Two years after a constitutional referendum passed to set the stage for 2019 elections returning civilian rule, amid calculations that the US-China trade war will only fractionally hurt growth, Thailand’s stock market enjoyed political and economic momentum for an essentially flat performance on the MSCI index through July compared to Asia’s 5% decline. According to official estimates the loss of machinery, plastics and vehicle exports in the first tariff waves of the bilateral clash will be readily offset by new Chinese investment into the $30 billion high tech Eastern Economic Corridor in particular, as rice and rubber shipments may also increase. Gross domestic product rose almost 5% the first quarter, and the central bank and International Monetary Fund predict growth toward that figure for the year on a 10% tourism jump through June and public infrastructure spending.

Inflation at 1.5% is at the bottom of the target zone, and the fiscal deficit is manageable at a projected 3% of GDP as poll outlays pick up. In external accounts, the current account surplus, over 10% of GDP last year, is “excessive” in the Fund’s view, but along with intervention from $200 billion in reserves has preserved baht strength against the dollar amid capital outflows. Monetary policy remains neutral, but household debt again swelled in the first quarter to almost 80% of GDP, as the Bank of Thailand governor vowed  to “break bad habits,” which may continue to depress consumption through the military’s promised exit from power.

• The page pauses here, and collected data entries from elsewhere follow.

Crystal record: Mo3WS12 (Cm)

Mo3WS12 was modelled from MoO3 (P21/m) by replacing 25% of the Mo by W in an ordered pattern, then replacing O by S.

We optimised the atoms and lattice with plane-wave r2SCAN+rVV10 in VASP, keeping the symmetry. We then ran the hybrid HSE06 (VASP) on the result.

Computing times, on virtual CPUs of a shared Intel Xeon server
Method | k-points | One run
r2SCAN+rVV10 (VASP) | 4×4×3 | 4.4 min on 8 CPUs
r2SCAN (VASP) | 4×4×3 | 8.7 min on 2 CPUs
LC-ωPBE (VASP) | 2×2×2 | 6.6 min on 12 CPUs
HSE06 (VASP) | 2×2×2 | 3.9 min on 12 CPUs
One run is the wall time to compute the 16-atom cell from scratch, at fixed geometry with those k-points, plus any analysis of its bands, orbitals and charges, which differs between methods.

The cell's proportions changed by 57% as it relaxed. A machine-learned potential finds that this structure, once disturbed, distorts and gains at least 10 meV per atom. Spin-orbit coupling is left out of the properties listed below, though the crystal holds W. The formation energy's elemental references include the S8 molecule. Optical values are for the mean permittivity over polarisations, from direct transitions, broadened by 0.1 eV or more, and lack excitons, local fields and phonons. They have a k-mesh of their own (6×6×4), which can leave them a few per cent off. For HSE06 they come from the transitions of r2SCAN+rVV10, all moved by the difference between the direct gaps, which can jump by a few tenths of an eV where that gap changes its k-point or its bands. The onset of absorption is not the band gap. In tests on known crystals, it was typically 23% too low in PBEsol and 8% too low in r2SCAN, but 9% too high with the hybrid HSE06.

The crystal is monoclinic (Cm). Its primitive cell in extended XYZ format, in Å:
16
Lattice="1.2506 -7.3492 -0.1279 7.3925 -0.9618 -0.1279 -2.7045 2.6006 7.3139" pbc="T T T"
S 4.98 -3.252 3.379
S 0.654 0.908 3.508
S 5.289 -6.623 3.552
S 0.968 -2.466 3.68
S 2.998 -1.346 1.322
S 7.321 -5.503 1.217
S -1.371 -0.19 5.855
S 2.922 -4.375 5.727
S 2.404 -0.775 6.268
S -0.693 -3.944 6.264
S 6.61 -1.753 0.794
S 3.546 -4.939 0.794
W 4.524 -2.813 1.345
Mo 1.444 -5.998 1.362
Mo 4.497 0.296 5.7
Mo 1.416 -2.908 5.7

Band gap (eV): r2SCAN+rVV10 gives 0.59, HSE06 gives 1.17
Formation energy (eV/atom): r2SCAN+rVV10 gives −0.395
Volume per atom (Å³): r2SCAN+rVV10 gives 24.02
Onset of strong absorption (10 per μm), in eV: r2SCAN+rVV10 gives 1.49, HSE06 gives 1.98

In r2SCAN+rVV10 the gap is indirect; the valence edge is mainly S p; the conduction edge is mainly Mo d and S p. LC-ωPBE typically makes a semiconductor's gap 4.5 eV too wide. The hybrid LC-ωPBE in the program VASP disagrees on the band gap, giving 5.76 eV.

Computed properties of SrMoTeO6 (P312)

This crystal was modelled from SrMnTeO6 (P312) by replacing Mn by Mo.

Method
PBEsol: plane-wave DFT (our DFT code), gave the structure
HSE06: hybrid DFT (our DFT code), relaxed for itself
LDA+U: plane-wave DFT (VASP; U = 3.9 eV on Mn d, U = 4.38 eV on Mo d), at the PBEsol geometry

Computing times, on virtual CPUs of a shared AMD EPYC server
Method | k-points | One run
PBEsol (our DFT code) | 7×7×6 | 42 s on 1 CPU
LDA+U (VASP) | 7×7×6 | not given
r2SCAN (our DFT code) | 7×7×6 | 42 s on 1 CPU
MS-PBEl (VASP) | 7×7×6 | not given
DD-r2SCANH (our DFT code) | 4×4×3 | 90 s on 1 CPU
HSE06 (our DFT code) | 7×7×6 | 89 s on 4 CPUs
PBEsol+DMFT (w2dynamics) | 8×8×8 | not given
One run is the wall time to compute the 9-atom cell from scratch, at fixed geometry with those k-points, plus any analysis of its bands, orbitals and charges, which differs between methods. One run of DD-r2SCANH (our DFT code) leaves out the run for its permittivity. DMFT's k-points and times are for primitive cells, which can have fewer atoms, and one run covers its bands and all the iterations of its loop.

A machine-learned potential finds that this structure, once disturbed, distorts and gains at least 67 meV per atom. Spin-orbit coupling is left out of the properties listed below, though the crystal holds Te.

Structure
The crystal is trigonal (P312). Its primitive cell in POSCAR format:
SrMoTeO6
1.0
5.402 0 0
-2.701 4.6783 0
0 0 5.2283
O Mo Sr Te
6 1 1 1
Direct
0.0234 0.3832 0.7072
0.6168 0.6402 0.7072
0.3598 0.9766 0.7072
0.6168 0.9766 0.2928
0.3598 0.3832 0.2928
0.0234 0.6402 0.2928
0.3333 0.6667 0.5
0 0 0
0.6667 0.3333 0.5

Sr has 6 O at 2.53 Å; Te has 6 O at 2.11 Å; Mo has 6 O at 1.94 Å.

Properties
Property | Method and value
Band gap (eV) | PBEsol gives 1.19, HSE06 gives 1.79, LDA+U gives 1.37
Formation energy (eV/atom) | PBEsol gives −1.962, HSE06 gives −1.820
Volume per atom (Å³) | PBEsol gives 14.68, HSE06 gives 14.78
Harmonic-mean electron mass (m_e) | PBEsol gives 1.877, HSE06 gives 1.908
Harmonic-mean hole mass (m_e) | PBEsol gives 1.47, HSE06 gives 1.50, LDA+U gives 1.55
Highest TO phonon at Γ (cm⁻¹) | PBEsol gives 695, HSE06 gives 727

In PBEsol the gap is indirect; the conduction edge is mainly Mo d. In GPAW, PBEsol gives a band gap of 1.06 eV. Dynamical mean-field theory (PBEsol+DMFT in w2dynamics; U = 3.7 eV and J = 0.53 eV on Mo d; a static U of 8 eV on O p and 2 eV on Te p) describes the paramagnet at 600 K. Such results depend on U and J, and a gap is typically 0.6 eV off. The paramagnet is an insulator, whose states are 30% Mo d just below the gap and 71% just above. It has a gap of about 1.2 eV and no large unscreened d moment.

Stability
At 0 K, PBEsol finds it unstable, with imaginary vibration at the zone centre (down to 162i cm⁻¹).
Crystal record: SrCaCo4O8 (Imm2)

The starting structure is that of BaCaGa4O8 (Imm2), with Ga replaced by Co, and Ba replaced by Sr.

VASP relaxed the atoms and the lattice in PBE+U, with PBE PAW potentials (O, Ca_pv, Co, Sr_sv), a 520 eV cutoff, Gaussian smearing of 0.05 eV, U = 3.32 eV on Co d and 5×3×3 k-points along the computed cell's own vectors. r2SCAN was run once at that geometry, with no U, from the same starting spins. The spins are collinear and spin–orbit coupling is left out, so no moment has an orbital part. An atom's moment is the part within a sphere round it, so the atoms' moments needn't add up to the cell's. In a test, such moments on V to Ni lay typically 0.2 to 0.4 μB from measured ordered moments. In a test, a search of spin orders like the one below ended with antiparallel spins for three in four known antiferromagnets, and with parallel ones for seven in eight ferromagnets.

Computing times, on virtual CPUs of a shared server
Method | k-points | Work | Runs | Total CPU time
PBE+U (VASP) | 5×3×3 | 1 cell of 28 atoms, relaxed | 27 | 29 h
r2SCAN (VASP) | 5×3×3 | 1 cell of 28 atoms, fixed geometry | 1 | 56 min
A total includes any relaxation, mostly from another method's geometry, and further runs for band edges, spin states, other properties or references, whose cells and meshes can differ.

The PBE+U formation energy is against the pure elements, each relaxed by the same method but with no U on Co. It includes the fitted corrections of Wang et al. (2021) that the Materials Project uses: −0.687 eV for each O and −1.638 eV for each Co. In a test on known compounds, such values lay typically 0.05 eV per atom from measured enthalpies, and over 0.18 in one case of ten. It doesn't show whether the crystal is stable against other compounds.

The crystal is orthorhombic (Imm2). Its 28-atom cell in POSCAR format:
SrCaCo4O8
1.0
0 0 -5.1271
8.0584 0 0
0 -9.2697 0
O Ca Co Sr
16 2 8 2
Direct
0.8988 0.2797 0.8431
0.3988 0.2203 0.6569
0.9285 0.3186 0.5
0.4285 0.1814 0
0.3988 0.7797 0.6569
0.8988 0.7203 0.8431
0.9156 0 0.6671
0.9156 0 0.3329
0.3988 0.7797 0.3431
0.8988 0.7203 0.1569
0.4285 0.8186 0
0.9285 0.6814 0.5
0.8988 0.2797 0.1569
0.3988 0.2203 0.3431
0.4156 0.5 0.1671
0.4156 0.5 0.8329
0.5618 0 0.5
0.0618 0.5 0
0.0339 0.2155 0.3328
0.0339 0.2155 0.6672
0.5339 0.2845 0.1672
0.5339 0.2845 0.8328
0.5339 0.7155 0.8328
0.5339 0.7155 0.1672
0.0339 0.7845 0.6672
0.0339 0.7845 0.3328
0.9998 0 0
0.4998 0.5 0.5

Spin moments in μB, in the same order of atoms:
PBE+U: −0.02 0.02 0.00 0.00 −0.02 0.02 0.00 0.00 0.02 −0.02 0.00 0.00 0.02 −0.02 0.00 0.00 0.00 0.00 2.86 −2.86 −2.86 2.86 −2.86 2.86 2.86 −2.86 0.00 0.00
r2SCAN: −0.02 0.02 0.00 0.00 −0.02 0.02 0.00 0.00 0.02 −0.02 0.00 0.00 0.02 −0.02 0.00 0.00 0.00 0.00 2.76 −2.76 −2.76 2.76 −2.76 2.76 2.76 −2.76 0.00 0.00

Net spin moment of the 28-atom cell: PBE+U gives 0.00 μB, r2SCAN gives 0.00 μB
Formation energy: PBE+U gives −1.869 eV/atom
Volume: PBE+U gives 13.68 Å³ per atom

In PBE+U the state given has antiparallel spins that cancel, and a gap at the computed k-points. Its spins started with sizes of 4 μB on Co. The cell was doubled to hold this order. The crystal was first relaxed from a start with parallel spins, and two other patterns of signs were then tried at that geometry. The lower lay 243 meV per atom of Co below the first state, so it was relaxed in its turn and is the one given. The first had parallel spins, with a net moment of 32.00 μB for this cell. An order that wasn't tried may lie lower. The relaxation kept the symmetry of the atoms and their starting spins. Any distortions of under 0.02 Å were then averaged out.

Orthorhombic BSb3As4 from first principles

BSb3As4 was modelled from GaAl3As4 (Amm2; itself made from AlAs by substitution) by replacing Ga by B, then rearranging the Al and B atoms into a pattern of space group Imm2, then replacing Al by Sb.

PBEsol: plane-wave DFT (VASP), gave the structure
MACE-MPA-0: machine-learned potential, relaxed for itself

Computing times, on virtual CPUs of a shared server
Method | k-points | One run
PBEsol (VASP) | 9×6×6 | 3.6 min on 2 CPUs
LAK (VASP) | 9×6×6 | 3.4 min on 8 CPUs
MACE-MPA-0 | n/a | under 1 s on 1 CPU
One run is the wall time to compute the 8-atom cell from scratch, at fixed geometry with those k-points, plus any analysis of its bands, orbitals and charges, which differs between methods.

An atom moved by 0.8 Å as the cell relaxed, so its bonds may not be those that it was built with. The cell's proportions changed by 68% as it relaxed. A machine-learned potential finds that this structure, once disturbed, distorts and gains at least 49 meV per atom. The density of states is a broadened average over interpolated bands, and can be 20% or more from the value at the Fermi level itself.

{"space_group": "Amm2 (No. 38)", "abc_angstrom": [3.775, 10.659, 9.053], "angles": [90, 90, 90], "sites": [["Sb", "4e", 0.5, 0.2344, 0.02], ["Sb", "2a", 0, 0, 0.3417], ["B", "2a", 0, 0, 0.7379], ["As", "4d", 0, 0.3109, 0.3139], ["As", "2b", 0.5, 0, 0.6136], ["As", "2b", 0.5, 0, 0.139]]}

Property | PBEsol | MACE-MPA-0
Formation energy (eV/atom) | 0.246 | 0.209
Volume per atom (Å³) | 22.77 | 24.38
Density of states at E_F (states/eV per atom) | 0.32 | n/a

It has no band gap in PBEsol, and the states at the Fermi level are mainly As p and Sb p.

At 0 K, MACE-MPA-0 finds almost no stiffness against one strain. In PBEsol it is unstable against its elements.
Monoclinic TaTi2Mo3Al2 from first principles

This crystal was built from TaNb2Mo3Al2 (C2; itself made from Nb3Mo3Al2 by substitution) by replacing Nb by Ti.

The geometry is from r2SCAN (500 eV cutoff) under symmetry constraints. Values from the hybrid HSE06, PBEsol and the machine-learned potential SevenNet-l3i5 follow a separate relaxation.

Computing times, on virtual CPUs of a shared Intel Xeon server
Method | k-points | One run
r2SCAN | 8×8×8 | 2.5 min on 2 CPUs
PBEsol | 8×8×8 | 3.6 min on 1 CPU
r2SCAN+D3(BJ)-ATM | 8×8×8 | 3.5 min on 1 CPU
HSE06 | 7×7×7 | 3.9 min on 6 CPUs
SevenNet-l3i5 | n/a | under 1 s on 1 CPU
One run is the wall time to compute the 8-atom cell from scratch, at fixed geometry with those k-points, plus any analysis of its bands, orbitals and charges, which differs between methods.

HSE06 tends to make a metal's bands too wide and its moments too large, so a GGA is often nearer to measurement. The density of states is a broadened average over interpolated bands, and can be 20% or more from the value at the Fermi level itself.

The crystal is monoclinic (C2). Its primitive cell in extended XYZ format, in Å:
8
Lattice="3.5289 -3.5433 -0.0072 3.5289 3.5433 -0.0072 -0.0396 0 5.077" pbc="T T T"
Al 5.27 0.008 3.826
Al 1.748 0.008 1.237
Ti 4.44 -0.918 1.222
Ti 2.579 -0.918 3.84
Mo 3.529 1.76 -0.007
Mo 6.143 0.874 1.284
Mo 0.875 0.874 3.779
Ta 3.509 1.855 2.531

At 0 K, r2SCAN finds no imaginary vibration in a supercell of 64 atoms.

Property | r2SCAN | HSE06 | PBEsol | SevenNet-l3i5
Formation energy (eV/atom) | −0.265 | −0.249 | −0.239 | −0.319
Volume per atom (Å³) | 15.87 | 15.74 | 15.57 | 15.85
Bulk modulus (GPa) | n/a | n/a | 184 | 168
Density of states at E_F (states/eV per atom) | 1.05 | 0.65 | 1.15 | n/a
Shear modulus (GPa) | n/a | n/a | 69 | 64
Debye temperature from elasticity (K) | n/a | n/a | 388 | 374
Highest phonon at Γ (cm⁻¹) | n/a | n/a | 337 | 350

It has no band gap in r2SCAN, and the states at the Fermi level are mainly Mo d and Ti d. It has none in HSE06 either.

Trigonal Li2CaAg2Sb2 from first principles

Li2CaAg2Sb2 was derived from Li2CaAg2As2 (R-3m; itself a constructed crystal) by replacing As by Sb.

Method
Structure relaxed by r2SCAN in the program VASP. Relaxed separately: PBEsol (VASP) and the machine-learned potential PET-OMAD-S.

Computing times, on virtual CPUs of a shared AMD EPYC server
Method | k-points | One run
r2SCAN (VASP) | 10×10×10 | 4.9 min on 2 CPUs
PBEsol (VASP) | 10×10×10 | 2 min on 2 CPUs
HSE06 (VASP) | 8×8×8 | 36 min on 16 CPUs
PET-OMAD-S | n/a | under 1 s on 1 CPU
One run is the wall time to compute the 7-atom cell from scratch, at fixed geometry with those k-points, plus any analysis of its bands, orbitals and charges, which differs between methods. HSE06 (VASP) takes its exact exchange from every second k-point along each axis.

The density of states is a broadened average over interpolated bands, and can be 20% or more from the value at the Fermi level itself.

Structure
The crystal is trigonal (R-3m). Its primitive cell in POSCAR format:
Li2CaAg2Sb2
1.0
0 0 4.674
0 -4.0478 2.337
8.1192 1.3493 -2.337
Li Ca Sb Ag
2 1 2 2
Direct
0.1382 0.1382 0.4145
0.8618 0.8618 0.5855
0 0 0
0.2539 0.2539 0.7616
0.7461 0.7461 0.2384
0.4347 0.4347 0.304
0.5653 0.5653 0.696

Properties
Method | Formation energy (eV/atom) | Volume per atom (Å³) | Bulk modulus (GPa) | Density of states at E_F (states/eV per atom)
r2SCAN | −0.645 | 21.94 | n/a | 0.11
PBEsol | −0.570 | 21.04 | n/a | 0.15
PET-OMAD-S | −0.568 | 21.05 | 47 | n/a

It has no band gap in r2SCAN, and the states at the Fermi level are mainly Sb p and Ag p. It has none in HSE06 either.

Stability
At 0 K, PET-OMAD-S finds no imaginary vibration in a supercell of 56 atoms.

With renewed activity the Big Four banks announced earnings above estimates to boost share prices, with number one Bangkok Bank profits up 15%. Over half of personal borrowing is for credit cards, autos, and unsecured loans, with mortgages taking another one-third.  A Financial Times Research survey of 1000 consumers revealed that most apply 30% of their income to service debt, and almost half were refused additional credit the past year. Bad assets are only 3% of the total, but the central bank is considering tougher “macro-prudential” measures to ensure deleveraging even as car sales were artificially lifted 20% in the first half by a government tax rebate.

The Thai investor sentiment index compiled by the main capital market organizations improved in June and July despite net portfolio outflows and tighter regional interest rates. Exports continue to advance at a 10% clip, especially electronics and commodities outside immediate trade conflict. Corporate bond issuance increased slightly from January-June, and the Bond Market Association raised the second half forecast by $25 billion. Chinese visitors, who account for one-quarter the total, may stay away after the Phuket ferry disaster that killed 50, but the incident was eclipsed by the soccer team rescue garnering favorable global headlines.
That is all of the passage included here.